The city council was scheduled to meet in a special session Tuesday at 5 p.m. to consider a resolution to increase local water rates by 18 percent. The move was prompted to allow the city to continue to meet bond debt service requirements on its water treatment plant.
The issuance of the bond dates back several years, when the city was forced to approve construction of the plant to reduce the amount of arsenic in the local water supply. That move came after the state and federal governments radically reduced the acceptable level of arsenic allowed in municipal drinking water.
In order to build the plant, the city issued $18 million in bonds. The council in place in 2005, when the subject was first broached, approved a resolution to increase water rates by 24 percent per year over a four-year period (96 percent in total), ending in 2009, in order to have the money to pay off the bond. The 2005 resolution also allowed the city to impose additional cost of living rate increases as needed.
There have been no increases to the water rates since 2009.

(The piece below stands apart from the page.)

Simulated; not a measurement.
{"formula": "MoSeBr3", "space_group": "P2/c", "property": "orbital make-up of the electronic states", "method": {"name": "r²SCAN+U+rVV10 (U = 2.7 eV on Mo), with Löwdin's projections of the states", "program": "our DFT code", "known_error": "In our tests on eleven compounds of Cr to Ni, VASP's U, which acts on other orbitals than our DFT code's, gave the d states 1 to 9 points more of the valence edge, in one made the lowest empty state another band's, and moved the d states' centre up by up to 0.4 eV and the anion's p down by up to 0.6 in the five where those were compared, while another choice of orbitals often changes a share by 10 to 60% of itself."}, "notes": ["Our DFT code projects the states on free atoms' orbitals, made orthogonal by Löwdin's method, and our own script averages over energy, so counts and shares are approximate.", "A shell's centre is the mean energy of the middle 80% of its filled states, over all its element's atoms, and its marks are the means around their 10% and 90% points. Its count includes its share of the bonds, so a formally empty shell has one too.", "Energies are from the valence-band top, and states are counted down to −17 eV. A shell may have gaps between its marks, so its centre is a mean and needn't be a level. Weight in a distant band can pull a mark far out, and the centre too.", "The U lowers the filled states of the shell that it acts on and raises the empty ones, so these figures depend on its size.", "The shares of the highest filled and the lowest empty state are means over any states that are degenerate with them. Those within 0.3 eV can differ, since a flatter band nearby can outweigh that state.", "The rest of the states lies in shells that aren't named, such as most elements' outer s, or in no orbital, as between the atoms. Most metals' empty p shells aren't projected on, so their neighbours' counts and shares take in part of that weight.", "These states are calculated without spin–orbit coupling, which would split Br 4p and Se 4p.", "The remaining notes are on the crystal's structure and ground state.", "r²SCAN+U+rVV10 can choose the wrong magnetic order, or give one to a crystal that really has none."], "caution": "The crystal's structure or ground state is in some doubt; see the notes after the results.", "structure": {"cell": {"a": 6.579, "b": 6.75, "c": 12.799, "beta": 99.83}, "sites": [["Mo", "4g", 0.069, 0.1218, 0.1441], ["Se", "4g", 0.1673, 0.3909, 0.2929], ["Br", "4g", 0.1501, 0.2022, 0.5433], ["Br", "4g", 0.2554, 0.0805, 0.8067], ["Br", "4g", 0.3673, 0.2905, 0.0737]], "relaxed_in": "r²SCAN+U+rVV10 (U = 2.7 eV on Mo)", "starting_structure": "a calculated one from the Open Quantum Materials Database"}, "values": {"filled_shells": {"Mo 4d": {"electrons_per_atom": 4.8, "centre_eV": -2.98, "lower_mark_eV": null, "upper_mark_eV": -0.8}, "Se 4p": {"electrons_per_atom": 3.9, "centre_eV": -3.29, "lower_mark_eV": null, "upper_mark_eV": -0.8}, "Br 4p": {"electrons_per_atom": 5.3, "centre_eV": -2.11, "lower_mark_eV": -4.2, "upper_mark_eV": -0.4}}, "shares_within_0.3_eV_of_the_valence_band_top_percent": {"Br 4p": 74, "Mo 4d": 15, "Se 4p": 9, "the rest": 1}, "shares_within_0.3_eV_of_the_conduction_band_bottom_percent": {"Se 4p": 54, "Mo 4d": 33, "Br 4p": 11, "the rest": 2}, "shares_of_the_highest_filled_state_percent": {"Br 4p": 73, "Mo 4d": 16, "Se 4p": 11, "the rest": 1}, "shares_of_the_lowest_empty_state_percent": {"Se 4p": 52, "Mo 4d": 36, "Br 4p": 9, "the rest": 3}}, "ground_state": {"method": "r²SCAN+U+rVV10", "program": "our DFT code", "energy_above_hull_meV_per_atom": 160, "magnetic_order": "antiferromagnetic"}, "notes_on_the_results": {"notes": ["Part of Mo 4d lies far down, among the s bands, which pull its lower mark down to −6.7 eV, so that isn't given as a value.", "Part of Se 4p lies far down, among the s bands, which pull its lower mark down to −6.1 eV, so that isn't given as a value.", "The remaining notes are on the crystal's structure and ground state.", "The electrons with a U may settle in several states, and this is the lowest that a search found in this cell.", "A U works against bonds between atoms of Mo or W, and favours moments in their place. In this crystal, atoms of Mo or W have moments, and their polyhedra share edges or faces. Not all such neighbours really bond. But if these do, their moments, their couplings and the gap may be false, and a form with shorter bonds may be more stable.", "The gap in r²SCAN+U+rVV10 may be too narrow, but a U on Mo or W can also open a gap in a crystal that is really a metal."]}, "run_times": {"this_property": ["Our DFT code, r²SCAN+U+rVV10 single point with density of states (40 atoms, 36 k-points, 225-point k-mesh for the density of states, spin-polarised): 7.7 min on 16 vCPUs (Intel Xeon)."]}}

However, City Manager Kindon Meik said it became apparent to the city in recent months that state-mandated water conservation efforts were cutting into water fund revenues. Flat-rate customers are paying the same for water service despite double-digit cuts in water use. Those on metered water service from the city are actually seeing reductions in their water bills thanks to their conservation efforts.
Thereby lies the rub. When the city signed covenants for the water bond, it agreed to maintain debt service coverage at 120 percent; in other words, the city obligated itself to ensure its net revenues were 20 percent higher than its total debt service on the bond issuance.
At some point since the city became aware it would not meet the bond requirement, city staff contacted NHA Advisors to provide solutions. Tuesday’s resolution is a direct result. In addition to the 18 percent increase—which is retroactive to Jan. 1—the resolution will allow a three percent or higher rate increase (tied to cost of living increases, with three percent used as the minimum base percentage), beginning with the new fiscal year on July 1, and annually thereafter, as necessary.
NHA Advisors made other recommendations, which the city staff submitted for council approval. They included:
–Reduction of expenses in the water fund. The city proposed cutting the water fund by $120,000 during the remaining five months of the current fiscal year.
–Utilizing cash reserves as a rate stabilization fund (RSF); city staff proposed transfer of $150,000 in water fund reserves into a RSF. That money could be returned over the next year as the rate increase kicks in.
–Authorization of a rate study for future solidity of the water fund. No cost was given for the study, which is aimed at developing a water rate structure that maintains the financial stability of the water fund.